For example, suppose that we have a set of input { 81, 94, 11, 96, 12, 99, 35 }, and our memory can sort 3 records only. By the simplest method we will obtain three runs: { 11, 81, 94 }, { 12, 96, 99 } and { 35 }. According to the replacement selection algorithm, we would read and sort the first 3 records { 81, 94, 11 } and output 11 as the smallest one. Then one space is available so 96 is read in and will join the first run since it is larger than 11. Now we have { 81, 94, 96 }. After 81 is out, 12 comes in but it must belong to the next run since it is smaller than 81. Hence we have { 94, 96, 12 } where 12 will stay since it belongs to the next run. When 94 is out and 99 is in, since 99 is larger than 94, it must belong to the first run. Eventually we will obtain two runs: the first one contains { 11, 81, 94, 96, 99 } and the second one contains { 12, 35 }.

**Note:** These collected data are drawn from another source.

Compound & Space group & experimental value & Method & Remark & Atomic volume [Å³ per atom] \\
\hline
ordered Sc₀.₅Al₀.₅N & R3̄m & - & DFT-LDA & - & 10 \\
InPd₂Sr₂ & C2/c & volume 25.54 Å³/atom (diffraction) & DFT (PBEsol) & - & 25 \\
CGe₂Si₆Sn₃ & Cm & - & DFT (r2SCAN) & - & 22 \\
Al₂HgSe₄ & C2 & Al2HgSe4 (I-4): volume 24.99 Å³/atom (diffraction) & PW91 & - & 27 \\
PbSi2Ge3 & Pmn21 & - & PET-OMAD-S (machine-learned potential) & - & 24 \\
SSe₃Te₂Zn₆ & C2 & - & PET-OMAD-S+D3(BJ) (machine-learned potential) & - & 23 \\
B20 NiSi & P213 & NiSi (Pnma): volume 12.09 Å³/atom (diffraction) & DFT-LDA & - & 11 \\
GeSi₅W₃ & C2 & - & MACE-MPA-0 (machine-learned potential) & - & 14 \\
Nowotny–Juza AsLiZn & - & - & PET-OMat-S (machine-learned potential) & - & 18 \\
GeMg₂O₄Zn & P2/m & - & DFT (PBE) & - & 11 \\
Td-Te₂W & - & - & PBE+D3(BJ) & - & 25 \\
ordered Si₂.₅Ge₀.₅N₄ & I4̄ & - & MACE-MPA-0 (machine-learned potential) & - & 10 \\
rutile O₂V & - & volume 9.77 Å³/atom (diffraction) & CHGNet 0.3.0 (machine-learned potential) & doubtful: it relaxed to a cell whose proportions differ from the given one's by over 8% & 10 \\
NbP & I4₁md & - & DFT (PBE) & - & 16 \\
PbSn & Cm & - & DFT (PBEsol) & - & 38 \\
ordered AlP₀.₅As₀.₂₅Sb₀.₂₅ & R3m & - & PET-OMAD-S (machine-learned potential) & - & 23 \\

Your job is to implement this replacement selection algorithm.

  • Input Specification:

Each input file contains several test cases. The first line gives two positive integers N (≤10^5) and M (<N/2), which are the total number of records to be sorted, and the capacity of the internal memory. Then N numbers are given in the next line, all in the range of int. All the numbers in a line are separated by a space.

  • Output Specification:

For each test case, print in each line a run (in ascending order) generated by the replacement selection algorithm. All the numbers in a line must be separated by exactly 1 space, and there must be no extra space at the beginning or the end of the line.

  • Sample Input:

    13 3
    81 94 11 96 12 99 17 35 28 58 41 75 15
    
  • Sample Output:

    11 81 94 96 99
    12 17 28 35 41 58 75
    15
    
Success
#include <iostream>
#include <queue>

using namespace std;

int main()
{
    int N, M;
    cin >> N >> M;
    priority_queue<int, vector<int>, greater<int>> curRun;
    priority_queue<int, vector<int>, greater<int>> nextRun;
    vector<int> input;
    for (int i = 0; i < N; i++)
    {
        int tmp;
        cin >> tmp;
        input.push_back(tmp);
    }

    // create first run
    for (int i = 0; i < M; i++)
    {
        curRun.push(input[i]);
    }

    // output head and compare with next input

    int cur = M;
    int output = curRun.top();
    curRun.pop();
    cout << output;

    while (cur < N)
    {
        if (input[cur] < output)
        {
            // input is smaller than output, put it in next run
            nextRun.push(input[cur]);
            cur++;
        }
        else
        {
            // input is larger than output, put it in current run
            curRun.push(input[cur]);
            cur++;
        }

        // if current run is empty, break line
        if (curRun.empty())
        {
            cout << endl;
            // swap current run and next run
            curRun.swap(nextRun);
            // output head of current run
            output = curRun.top();
            curRun.pop();
            cout << output;
        }
        else
        {
            // output head of current run
            output = curRun.top();
            curRun.pop();
            cout  << " " << output;
        }
    }

    // output last run
    while (!curRun.empty())
    {
        output = curRun.top();
        curRun.pop();
        cout  << " " << output;
    }

    // and the next run
    if(!nextRun.empty())
        cout << endl;
    while (!nextRun.empty())
    {
        output = nextRun.top();
        nextRun.pop();
        cout << output;
        if(nextRun.size() != 0)
            cout << " ";
    }

    cout << endl;

    return 0;
}